Despite US approval of an Iran-Iraq agreement over the Shatt-al-Arab in 1975, the Kurds were purposely not informed about the political shift and encouraged to keep fighting. For the border dispute, Saddam got what he wanted: Iranian-US cessation of support for the Kurdish cause, resulting in the deaths of 35,000 and the creation of 200,000 refugees. Before the House Select Committee on Intelligence (also known as the Pike Committee), Nixon’s Iago, Henry Kissinger, was untroubled: “covert action should not be confused with missionary work.” The final report of the Pike Committee would not let this one pass. “Even in the context of covert action, ours was a cynical enterprise.”

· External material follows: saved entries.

Relaxed structures: Fe3NiO4

Biaxial strain was applied to Fe3NiO4 in the (001) plane. Positive strain is tensile. Indices refer to the conventional cell of the ordered crystal (Pmmm). On the cubic axes of the simpler crystal in which Fe and Ni aren't told apart, (001) is of the type {110}. The atoms and the rest of the lattice relaxed, so that the only stress is the imposed one.

Fe3NiO4 (Pmmm), -2% biaxial strain in the (001) plane, spin-polarized, relaxed in PBEsol (VASP):
{"group": "Pmmm", "cell": {"a": 2.945, "b": 4.145, "c": 6.137}, "sites": [["Fe", "1a", 0, 0, 0], ["Fe", "2t", 0.5, 0.5, 0.2506], ["Ni", "1c", 0, 0, 0.5], ["O", "1e", 0, 0.5, 0], ["O", "1g", 0, 0.5, 0.5], ["O", "2s", 0.5, 0, 0.2561]]}

Fe3NiO4 (Pmmm), -1% biaxial strain in the (001) plane, spin-polarized, relaxed in PBEsol (VASP):
{"group": "Pmmm", "cell": {"a": 2.975, "b": 4.187, "c": 6.045}, "sites": [["Fe", "1a", 0, 0, 0], ["Fe", "2t", 0.5, 0.5, 0.2503], ["Ni", "1c", 0, 0, 0.5], ["O", "1e", 0, 0.5, 0], ["O", "1g", 0, 0.5, 0.5], ["O", "2s", 0.5, 0, 0.2556]]}

Fe3NiO4 (Pmmm), +1% biaxial strain in the (001) plane, spin-polarized, relaxed in PBEsol (VASP):
{"group": "Pmmm", "cell": {"a": 3.035, "b": 4.272, "c": 5.869}, "sites": [["Fe", "1a", 0, 0, 0], ["Fe", "2t", 0.5, 0.5, 0.2495], ["Ni", "1c", 0, 0, 0.5], ["O", "1e", 0, 0.5, 0], ["O", "1g", 0, 0.5, 0.5], ["O", "2s", 0.5, 0, 0.2545]]}

Fe3NiO4 (Pmmm), +2% biaxial strain in the (001) plane, spin-polarized, relaxed in PBEsol (VASP):
{"group": "Pmmm", "cell": {"a": 3.065, "b": 4.314, "c": 5.738}, "sites": [["Fe", "1a", 0, 0, 0], ["Fe", "2t", 0.5, 0.5, 0.2493], ["Ni", "1c", 0, 0, 0.5], ["O", "1e", 0, 0.5, 0], ["O", "1g", 0, 0.5, 0.5], ["O", "2s", 0.5, 0, 0.254]]}

Fe3NiO4 (Pmmm), +2% biaxial strain in the (001) plane, other dimensions held, spin-polarized, relaxed in PBEsol (VASP):
{"group": "Pmmm", "cell": {"a": 3.065, "b": 4.314, "c": 5.954}, "sites": [["Fe", "1a", 0, 0, 0], ["Fe", "2t", 0.5, 0.5, 0.25], ["Ni", "1c", 0, 0, 0.5], ["O", "1e", 0, 0.5, 0], ["O", "1g", 0, 0.5, 0.5], ["O", "2s", 0.5, 0, 0.2534]]}

Relaxed structures: CuGaSTe

Films of CuGaSTe with (11-20) faces were cut to different thicknesses. Each has the bulk's composition, and bare surfaces. Indices refer to the conventional cell of the ordered crystal (R3m). The in-plane lattice was held at the bulk's, and all atoms relaxed.

The (11-20) surface of CuGaSTe (R3m), 4.0 Å film, relaxed in PBEsol (GPAW):
8
Lattice="6.9409 0.0035 0 -2.2798 6.4966 0 0 0 14.9844" pbc="T T F"
S 3.64 2.107 6.303
Te -0.957 5.733 6.293
Ga 5.278 3.393 7.138
Cu 3.667 0.144 7.288
Cu 2.527 3.393 7.696
Ga 6.418 0.145 7.846
Te 0.183 2.484 8.691
S 2.5 5.355 8.681

The (11-20) surface of CuGaSTe (R3m), 6.0 Å film, relaxed in PBEsol (GPAW):
12
Lattice="6.9409 0.0035 0 -2.2798 6.4966 0 0 0 16.9688" pbc="T T F"
Te -1.064 5.797 6.241
S 3.468 2.28 6.41
Ga 5.331 3.373 6.866
Cu 3.465 0.198 7.146
Te 0.277 2.447 8.484
Cu 2.927 3.123 8.484
S 2.445 5.448 8.484
Ga 4.554 6.314 8.484
Cu 3.465 0.198 9.823
Ga 5.331 3.373 10.103
S 3.468 2.28 10.558
Te -1.064 5.797 10.728

The (11-20) surface of CuGaSTe (R3m), 7.9 Å film, relaxed in PBEsol (GPAW):
16
Lattice="6.9409 0.0035 0 -2.2798 6.4966 0 0 0 18.9531" pbc="T T F"
Te -1.063 5.757 6.184
S 3.411 2.23 6.415
Ga 5.209 3.385 6.97
Cu 3.414 0.169 7.2
Ga 4.516 6.394 8.317
Cu 2.834 3.271 8.373
Te 0.222 2.507 8.492
S 2.432 5.536 8.585
S 3.572 2.287 10.368
Te -0.917 5.756 10.461
Cu 3.974 0.023 10.58
Ga 5.656 3.146 10.636
Cu 2.274 3.417 11.753
Ga 6.349 0.137 11.983
S 2.271 5.479 12.538
Te 0.077 2.509 12.77
Relaxed structures: Ta5S8

Hydrostatic pressure was applied to Ta5S8. The atoms and the lattice relaxed at each pressure.

Ta5S8 (C2/m), at 1.5 GPa, relaxed in r2SCAN+D3(BJ) (VASP):
{"group": "C2/m", "cell": {"a": 25.135, "b": 3.241, "c": 5.722, "beta": 102.21}, "sites": [["S", "4i", 0.0636, 0.5, 0.2463], ["S", "4i", 0.0639, 0, 0.7384], ["S", "4i", 0.193, 0.5, 0.3616], ["S", "4i", 0.1939, 0, 0.8612], ["Ta", "2a", 0, 0, 0], ["Ta", "4i", 0.1298, 0.5, 0.6388], ["Ta", "4i", 0.1307, 0, 0.131]]}

Ta5S8 (C2/m), at 1.5 GPa, relaxed in rev-vdW-DF2 (VASP):
{"group": "C2/m", "cell": {"a": 25.177, "b": 3.241, "c": 5.726, "beta": 102.22}, "sites": [["S", "4i", 0.0639, 0.5, 0.247], ["S", "4i", 0.064, 0, 0.7371], ["S", "4i", 0.194, 0.5, 0.362], ["S", "4i", 0.195, 0, 0.8623], ["Ta", "2a", 0, 0, 0], ["Ta", "4i", 0.1303, 0.5, 0.6393], ["Ta", "4i", 0.1311, 0, 0.1307]]}

Ta5S8 (C2/m), at 3 GPa, relaxed in r2SCAN+D3(BJ) (VASP):
{"group": "C2/m", "cell": {"a": 24.924, "b": 3.23, "c": 5.7, "beta": 102.29}, "sites": [["S", "4i", 0.0639, 0.5, 0.2469], ["S", "4i", 0.0641, 0, 0.7375], ["S", "4i", 0.1944, 0.5, 0.3627], ["S", "4i", 0.1952, 0, 0.8625], ["Ta", "2a", 0, 0, 0], ["Ta", "4i", 0.1306, 0.5, 0.6394], ["Ta", "4i", 0.1315, 0, 0.1315]]}

Ta5S8 (C2/m), at 3 GPa, relaxed in rev-vdW-DF2 (VASP):
{"group": "C2/m", "cell": {"a": 24.957, "b": 3.23, "c": 5.703, "beta": 102.29}, "sites": [["S", "4i", 0.0641, 0, 0.7361], ["S", "4i", 0.0642, 0.5, 0.2476], ["S", "4i", 0.1955, 0.5, 0.363], ["S", "4i", 0.1965, 0, 0.8635], ["Ta", "2a", 0, 0, 0], ["Ta", "4i", 0.1312, 0.5, 0.6398], ["Ta", "4i", 0.1319, 0, 0.1311]]}

Ta5S8 (C2/m), at 4.5 GPa, relaxed in r2SCAN+D3(BJ) (VASP):
{"group": "C2/m", "cell": {"a": 24.751, "b": 3.22, "c": 5.679, "beta": 102.37}, "sites": [["S", "4i", 0.0642, 0.5, 0.2474], ["S", "4i", 0.0642, 0, 0.7367], ["S", "4i", 0.1955, 0.5, 0.3636], ["S", "4i", 0.1964, 0, 0.8635], ["Ta", "2a", 0, 0, 0], ["Ta", "4i", 0.1313, 0.5, 0.6399], ["Ta", "4i", 0.1322, 0, 0.1319]]}

Ta5S8 (C2/m), at 4.5 GPa, relaxed in rev-vdW-DF2 (VASP):
{"group": "C2/m", "cell": {"a": 24.788, "b": 3.219, "c": 5.681, "beta": 102.37}, "sites": [["S", "4i", 0.0642, 0, 0.7352], ["S", "4i", 0.0644, 0.5, 0.2482], ["S", "4i", 0.1965, 0.5, 0.3641], ["S", "4i", 0.1976, 0, 0.8646], ["Ta", "2a", 0, 0, 0], ["Ta", "4i", 0.1319, 0.5, 0.6403], ["Ta", "4i", 0.1325, 0, 0.1315]]}

Ta5S8 (C2/m), at 6 GPa, relaxed in r2SCAN+D3(BJ) (VASP):
{"group": "C2/m", "cell": {"a": 24.602, "b": 3.21, "c": 5.66, "beta": 102.42}, "sites": [["S", "4i", 0.0642, 0, 0.7358], ["S", "4i", 0.0643, 0.5, 0.2478], ["S", "4i", 0.1964, 0.5, 0.3644], ["S", "4i", 0.1973, 0, 0.8643], ["Ta", "2a", 0, 0, 0], ["Ta", "4i", 0.1318, 0.5, 0.6402], ["Ta", "4i", 0.1327, 0, 0.1321]]}

Ta5S8 (C2/m), at 6 GPa, relaxed in rev-vdW-DF2 (VASP):
{"group": "C2/m", "cell": {"a": 24.642, "b": 3.209, "c": 5.66, "beta": 102.42}, "sites": [["S", "4i", 0.0642, 0, 0.7342], ["S", "4i", 0.0646, 0.5, 0.2486], ["S", "4i", 0.1974, 0.5, 0.3648], ["S", "4i", 0.1985, 0, 0.8654], ["Ta", "2a", 0, 0, 0], ["Ta", "4i", 0.1324, 0.5, 0.6406], ["Ta", "4i", 0.133, 0, 0.1317]]}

The pattern of cold indifference, fed by hardened cynicism, continues through the 1980s. Few tears were shed in the White House over the use of nerve and mustard gas against the Kurdish populace of Halabja in March 1988. In fact, President Ronald Reagan, in the great US tradition of he’s-our-sonofabitch, made a point of ensuring that Iraq was not penalised by sanctions. In the 1990s, the Clinton administration separated its favourite, noble Kurds from their destabilising counterparts, the former a celebrated nuisance to Saddam; the latter a terrorist threat to Turkey, a US ally. In 2007, just to recapitulate the point, Turkey was allowed free rein to target Iraqi Kurds within a post-Saddam country.

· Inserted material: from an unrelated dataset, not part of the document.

Relaxed structures: LaAlO3

One point defect at a time was put into LaAlO3: O vacancy (site 2 of 2); Al vacancy; La vacancy. The perfect cell has 40 atoms. Its lattice was held, and the atoms relaxed.

A neutral Al vacancy in LaAlO3 (Imma), 40-atom cell, spin-polarized, relaxed in PBEsol (VASP):
{"group": "C2/m", "cell": {"a": 10.725, "b": 10.677, "c": 9.251, "beta": 125.42}, "sites": [["Al", "2b", 0, 0.5, 0], ["Al", "4e", 0.25, 0.25, 0], ["Al", "4h", 0, 0.25, 0.5], ["Al", "4i", 0.2416, 0.5, 0.4854], ["La", "4i", 0.1209, 0, 0.7569], ["La", "4i", 0.1375, 0.5, 0.7574], ["La", "8j", 0.1225, 0.2386, 0.2421], ["O", "4i", 0.0942, 0.5, 0.2451], ["O", "4i", 0.1108, 0, 0.2702], ["O", "8j", 0.0996, 0.2482, 0.7482], ["O", "8j", 0.136, 0.3746, 0.5235], ["O", "8j", 0.1372, 0.3749, 0.0255], ["O", "8j", 0.1405, 0.1256, 0.5317], ["O", "8j", 0.143, 0.1297, 0.0246]]}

The rise of Islamic State with its daft and dangerous caliphate pretensions had a seedling effect in northern Syria and Iraq: an incipient Kurdish independence movement throbbed in resistance. Turkey looked on, worried. But US support for the Kurdish resistance was premised on the continuing presence of Islamic State, and its eventual neutralisation. The defeat of its fighters, many of whom have found themselves in Kurdish custody, with their families in camps, gave Trump the signal to move US personnel out. While his sentiment on not feeding eternal wars is eminently sensible, the consequences of this decision make it just another betrayal, and another bloodbath in waiting. To the Kurds go the sorrows.